On Tuesday, in international airspace over the South China Sea, two Chinese fighter jets flew dangerously close to a U.S. EP-3 Aries signals reconnaissance aircraft. Lt. Col. Michelle Baldanza, a spokesperson for the U.S. Department of Defense, confirmed on Wednesday to NBC News that “two tactical aircraft from the People’s Republic of China” had attempted a dangerous intercept against the U.S. patrol aircraft, coming with 50 feet.
The two aircraft were reportedly J-11 fighters, some of which have been stationed on Woody Island in the Paracel Islands since November 2015. The incident is being further investigated by U.S. Pacific Command.
Contacts between Chinese and U.S. aerial assets in the South China Sea are common occurrences, with fixed procedures; this incident is notable precisely because the U.S. Defense Department is describing it as unsafe, suggesting that the Chinese pilots involved behaved unprofessionally.
Moreover, this isn’t the first unsafe intercept by Chinese fighters against U.S. surveillance aircraft. Similar incidents have taken place in August 2014 and September 2015, most recently. The August 2014 incident took place in international airspace off China’s Hainan Island, in the South China Sea, while the less serious September 2015 incident took place in airspace off the Shandong peninsula.

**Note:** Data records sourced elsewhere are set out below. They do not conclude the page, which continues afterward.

Calculated properties

We ran LAK on r2SCAN geometries on an O atom (bonded to 2 In and 1 Ga at 1.81 to 2.12 Å) in a-InGaZnO4 (cooling rate 3 K/ps) (pristine, quenched model 1) (remark: such values missed their lab check; a learned potential made the glass) and found that its ¹⁷O quadrupole coupling C_Q (eQV_zz/h) is 4.52 MHz.
We ran ωB97M-V/C-PCM//B3LYP-D4 with no outer waters on the reaction [GeF4(OH)2]²⁻ + HF ⇌ [GeF5(OH)]²⁻ + H2O in aqueous solution (remark: not checked against measurements, and ωB97M-V/SMD's mean absolute error on binding constants is 8.1 log units) and found that its logarithmic equilibrium constant log K at 25 °C is 10.1.
When the gas-phase electron-impact dissociative ionization ZrCl2(NH2)2 + e⁻ → Cl⁺ + ZrCl(NH2)2 + 2e⁻ is calculated with r2SCAN-D4//ωB97X-D3(BJ) (remark: not checked against measurements), the thermodynamic threshold energy at 0 K is 18.12 eV.
When interstitial hydrogen near the Si4O5N2/Si(001) heterointerface (on the a-Si4O5N2 side, 4.3 Å from interface 1, bonds: 1 N at charge +1, 1 Si at charge -1) is calculated with HSE06 (remark: one site in one model; one charge is only metastable; this method missed its lab check; includes rebonding), the 1D configuration coordinate offset ΔQ, charge states 0/-1 is 5.7 amu^½ Å.
When the reaction [S]* + Ta(NtBu)(NMe2)3 → NMe2* + [S]Ta(NtBu)(NMe2)2 (Ta(NtBu)(NMe2)3 = (tert-butylimido)tris(dimethylamido)tantalum) at a full inhibitor layer of butanethiol (bound by BuSH → C4H9* + S* + ½ H2; 2.7 per nm²), less one molecule per cell, on clean tungsten (110) surface (slab cell with a surface area of 1.48 nm²) is calculated with r2SCAN+rVV10, the dTS(Ta–S), reacting atoms is 3.78 Å, the dTS(Ta–N), reacting atoms is 2.12 Å and the dTS(N–W), reacting atoms is 2.92 Å.
When the gas-phase ion-pair formation e⁻ + GaMeF2 → GaMeF⁺ + F⁻ + e⁻ is calculated with B2GP-PLYP-D3(BJ)//ωB97X-D3(BJ) (remark: not checked against measurements), the thermodynamic threshold energy at 0 K is 9.40 eV.
We ran transition-state theory on CCSD(T)//PBE0-D3(BJ) on the gas-phase reaction Al(iPr)Cl2 → AlHCl2 + propene (remark: not checked against measurements) and found that its log10(k∞/s⁻¹) at 200 °C is -4.5, its log10(k∞/s⁻¹) at 300 °C is -1.4 and its log10(k∞/s⁻¹) at 400 °C is 0.7.
When a Si dangling bond bonded to two Si atoms and one Ge atom near the SiO2/strained Si0.5Ge0.5(001) interface, Si0.5Ge0.5 at the in-plane lattice constant of Si (located in Si0.5Ge0.5, interface 2 at a distance of 0.8 Å) is calculated with HSE06 (remark: one site in one model), the total spin moment in charge state -1 is 0.00 μ_B, the shortest bond distance from the Si atom, to a neighboring Si, charge state -1 is 2.399 Å and the q_IAO(Si), charge state -1 is -0.25 e.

Calculated properties

Calculations on the (001) surface of RbRh2BiSb (I4mm) (another cut) with DFT (PBE) yield a surface energy of 0.26 J/m2.

Calculations on the (0001) facet of Pa₃O₄N₂Cl (#166) (another cut) with DFT (PBE) (remark: may be polar) yield a surface energy of 0.86 J/m2.

Calculations on the (100) surface of MgH2F4 (P21/c) with r2SCAN+rVV10 yield a surface energy of 0.13 J/m2.

Calculations on the (0 0 1) facet of LaZrNb₈ (#129) with DFT (PBE) yield a surface energy of 0.65 J/m2.

With DFT (PBE), we obtain for the (0 0 1) facet of Ba₃Rh₄Pb₄ (#139) a surface energy of 0.17 J/m2.

With r2SCAN meta-GGA, we obtain for the (101̄4) facet of Nd₂BeTiO₆ (#148) a surface energy of 1.11 J/m2.

Calculations on the (301) surface of PbS2 (I4/mcm) with r2SCAN+rVV10 yield a surface energy of 0.52 J/m2.

With r2SCAN+rVV10, we obtain for the (0001) facet of sodium hexachlorotitanate (Na₂TiCl₆) (#162) a surface energy of 0.08 J/m2.

Calculations on the (1 0 3) facet of ThCr2Si2-type BaPd₂As₂ with r2SCAN meta-GGA yield a surface energy of 0.50 J/m2.

With r2SCAN meta-GGA, we obtain for the (2 1 0) facet of Th₃Ge₂ (#127) a surface energy of 1.42 J/m2.

Calculations on the (0001) facet of ordered Hg₀.₄Cd₀.₆Cl₂ (#166) with r2SCAN+rVV10 yield a surface energy of 0.10 J/m2.

Calculations on the (1 0 1̄) facet of RbIn₃Br₄ (#2) with r2SCAN+rVV10 (remark: perhaps lowered by a distortion) yield a surface energy of 0.18 J/m2.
| Crystal | Space group | System | Functional | Remark | Result | observed |
|---|---|---|---|---|---|---|
| zinc-blende AlAs | F-43m | - | GGA-PBEsol | - | shear modulus (Hill average) 39.37 GPa; Young's modulus (Hill average) 99.97 GPa; elastic constant C11 107.7 GPa; elastic constant C12 54.55 GPa; elastic constant C44 51.25 GPa; highest zone-centre vibration of the computed cell 382.4 cm⁻¹ | shear modulus = 44 GPa, Young's modulus = 116 GPa, C11 = 120.2 GPa, C12 = 57.5 GPa (zincblende), C44 = 57.2 GPa (zinc blende, 300 K) |
| TiMo3Al2C2 | #156 | - | SevenNet-l3i5 (machine-learned potential) | - | bulk modulus 160 GPa | - |
| WMoSi4 | #65 | - | LDA | - | volume 13 Å³/atom | - |
| Lu | #194 | - | PET-MAD-S 1.6 (machine-learned potential) | - | elastic constant C44 20.13 GPa; Poisson's ratio (Hill average) 0.294; longitudinal speed of sound in a polycrystal 2.584 km/s; transverse speed of sound in a polycrystal 1.395 km/s; elastic Debye temperature 152.5 K | C44 = 26.79 GPa (hcp, single crystal, 300 K), Poisson's ratio = 0.261 (298 K), longitudinal speed of sound = 2.765 km/s (293 K), transverse speed of sound = 1.574 km/s (293 K), Debye temperature = 165 K |
| Ir2CuAl | #123 | - | GGA-PBEsol | - | bulk modulus 259 GPa | - |
| W2RhAl5 | #123 | - | r²SCAN | - | bulk modulus 177 GPa | - |
| BeTe | #216 | uniaxial strain ∥ [111]: +0.5% | PBE+D3(BJ) | - | computed smallest direct gap 3.785 eV | unstrained BeTe (F-43m): smallest direct gap = 4.1 eV (298 K) |
| B2 RuGa | - | at a pressure of 6 GPa | GGA-PBE | - | density of states within about 0.2 eV of the Fermi level 0.854 states/eV per atom; mean Fermi velocity 4.940 10⁵ m/s; Drude plasma energy (mean over directions) 7.661 eV; resistivity times mean free path, ρλ (mean over directions) 5.651 10⁻¹⁶ Ω m² | - |
| rock-salt HfC | - | uniaxial strain ∥ [001]: +3% | GGA-PBE | - | volume 13 Å³/atom | - |
| Ti2TaRu3 | #123 | - | r²SCAN | without LO-TO splitting | highest zone-center phonon 313 cm-1 | - |
| ZrAl | P4/mmm | - | PET-OMAD-S (machine-learned potential) | - | elastic Debye temperature 397.6 K | - |
| LaCuSi | #194 | - | r²SCAN | doubtful | density of states within about 0.2 eV of the Fermi level 0.317 states/eV per atom | - |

In 2001, a collision occurred between a U.S. EP-3 Aries and a Chinese fighter jet near Hainan Island. That incident resulted in the death of the Chinese pilot involved, damaged both aircraft, grounding the U.S. EP-3 on Hainan, and spiraled into a major diplomatic crisis.

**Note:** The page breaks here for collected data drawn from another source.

{"formula": "NbTiN", "sg": "P4/nmm", "xc": "r2SCAN+rVV10", "calculated energy gap [eV]": 0.00}
{"formula": "tetragonal LaGaH4F2", "sg": "I4/mmm, tetragonal", "xc": "HSE", "calculated energy gap [eV]": 2.74}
Computed values

Sc$_{5}$Se$_{3}$ (Pnma, #62)
functional: r2SCAN+rVV10
formation energy from the elements: -1.28 eV/atom

VSc$_{4}$Zn$_{3}$Ag$_{8}$F$_{28}$ (P$\bar{1}$, #2)
functional: r2SCAN
formation energy from the elements: -2.71 eV/atom

B2 MgY
functional: r2SCAN
formation energy from the elements: -0.11 eV/atom
experimental value: formation enthalpy -25.2 kJ/mol (powder)

InCu$_{5}$Pt$_{6}$ (C2/m, #12)
functional: r2SCAN
formation energy from the elements: -0.23 eV/atom

W$_{2}$Ta$_{3}$ (I4/mmm, #139)
functional: r2SCAN+rVV10
formation energy from the elements: -0.09 eV/atom

VScO$_{3}$ (Pnma, #62)
functional: r2SCAN+U
formation energy from the elements: -3.20 eV/atom

Sb$_{4}$As$_{3}$ (R$\bar{3}$m, #166)
functional: r2SCAN+rVV10
formation energy from the elements: 0.01 eV/atom

Ni$_{12}$LaB$_{6}$ (Cmc2$_{1}$, #36)
functional: r2SCAN
formation energy from the elements: -0.41 eV/atom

* Sn8Zn8Cu16OTe7Se24 in P1: HSEsol magnetic moment 0.00 μB per atom
* Cd2InO5B in Pbam: r²SCAN magnetic moment 0.00 μB per atom
* Pd2YLaAs2O2 in P4mm: r²SCAN magnetic moment 0.00 μB per atom
* UTh2Gd2O10 in Immm: r²SCAN magnetic moment 0.00 μB per atom
* In2Ta3C2 in P63/mmc: r²SCAN magnetic moment 0.00 μB per atom
* Ni12In6TaTe12 in P-1: r2SCAN+rVV10 magnetic moment 0.00 μB per atom
* Ti33N40 in P4/m: OFR2 magnetic moment 0.00 μB per atom
* stillwellite-type CaBPO5: r²SCAN magnetic moment 0.00 μB per atom
* ZrHfC in P3m1: r²SCAN magnetic moment 0.00 μB per atom
* TlPbCdIn5(OH)16F8 in P-1: HSE06+D3 magnetic moment 0.00 μB per atom
* Ti2V2Au6N3 in R-3m: r²SCAN magnetic moment 0.00 μB per atom
* ZnMg4O5 in Cmmm: r²SCAN magnetic moment 0.00 μB per atom
* ZnCN2 in R-3m: HSE magnetic moment 0.00 μB per atom
* Mo2Nb3OsTe8 in P1: r2SCAN+rVV10 magnetic moment 0.00 μB per atom
* CuPdSc2 in Fm-3m: r2SCAN+rVV10 magnetic moment 0.00 μB per atom
* AlTa7 in Im-3m: r²SCAN magnetic moment 0.00 μB per atom
* PbCu16Si7O24 in Pm: B3LYP magnetic moment 0.00 μB per atom
* ScOF in R-3m: r2SCAN+rVV10 magnetic moment 0.00 μB per atom
* SrBON in P-1: HSE magnetic moment 0.00 μB per atom
* Cd3BeO4 in Pmn21: HSE magnetic moment 0.00 μB per atom
* Sn15Al32Te16Se in P-4: HSEsol magnetic moment 0.00 μB per atom
* Ra4Sr3O12 in C2/c: HSE magnetic moment 0.00 μB per atom
* CaSe in R-3m: r²SCAN magnetic moment 0.00 μB per atom
* Ga2Zn5Mg17Se24 in Pm: HSEsol magnetic moment 0.00 μB per atom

When ordered InP₀.₂As₀.₄Sb₀.₄ (space group Imm2) is calculated with PET-OMat-S (machine-learned potential) (remark: without LO-TO splitting), the top optical phonon is 287 cm-1. When Se₂V (space group R3̄m) is calculated with r2SCAN+D3(BJ) (remark: without LO-TO splitting), the top optical phonon is 321 cm-1. When F₃HLi₄ (space group Pm3̄m) is calculated with DFT (r2SCAN) (remark: without LO-TO splitting), the top optical phonon is 982 cm-1. We ran r2SCAN+D3(BJ) on BiAsSe3 (space group R3m) (at 3 GPa) (remark: without LO-TO splitting) and found that its top optical phonon is 228 cm-1. We ran hybrid DFT (HSE06) on GaHf₄Si (space group I422) (remark: without LO-TO splitting) and found that its top optical phonon is 306 cm-1. When Cu₂InNiSn₈ (space group I4/mmm) is calculated with DFT (PBEsol) (remark: without LO-TO splitting), the top optical phonon is 160 cm-1. When AgGeNO (space group Pmmn) is calculated with DFT (r2SCAN) (remark: without LO-TO splitting), the top optical phonon is 850 cm-1. We ran DFT (r2SCAN) on MgRbSb (space group P4/nmm) (remark: without LO-TO splitting) and found that its top optical phonon is 261 cm-1.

To prevent a repeat of the Hainan incident, as the 2001 episode came to be known, the United States and China, in November 2014, adopted a memorandum to regulate the “safety of air and maritime encounters” between their militaries. In September 2015, the two countries added a supplement to strengthen the provisions of the joint memorandum.
It may turn out that the behavior of the Chinese pilots in Tuesday’s incident violated the procedures set out in the memorandum, potentially setting back trust between the two countries. So far, the Pentagon has outlined the scope of the incident generally, without assigning culpability. Baldanza’s written statement reportedly noted that “Over the past year, DoD has seen improvements in PRC actions, flying in a safe and professional manner.”
In January 2015, the head of the U.S. and Chinese navies, Admiral John Richardson and Admiral Wu Shengli, had expressed their satisfaction with the multilateral Code for Unplanned Encounters at Sea (CUES), a “non-binding, voluntary agreement to follow certain set procedures for communicating with other military forces encountered at sea or in the air,” as my colleague Shannon Tiezzi had explained after CUES was adopted in April 2014, at the Western Pacific Naval Symposium, by the United States, China, and other regional states.
Indeed, despite increased tensions in the South China Sea between the United States and China amid increasingly regular FONOPs, military-to-military communications have generally been good and cordial. Tuesday’s unsafe intercept will cast a pall over that record, raising tensions between the two countries.
The incident comes days after the U.S. Navy’s most recent freedom of navigation operation (FONOP) in the South China Sea and the U.S. Department of Defense released its annual assessment of China’s military capabilities.
Though the report is an annual occurrence, the Chinese government reacted angrily, with the foreign ministry suggesting that the Pentagon had “deliberately distorted” facts and “severely damaged mutual trust between the two sides.”
The incident also comes as regional states and the United States eagerly await the decision of the Hague-based Permanent Court of Arbitration on the merits of the Philippines’ case against China over its maritime claims in the South China Sea.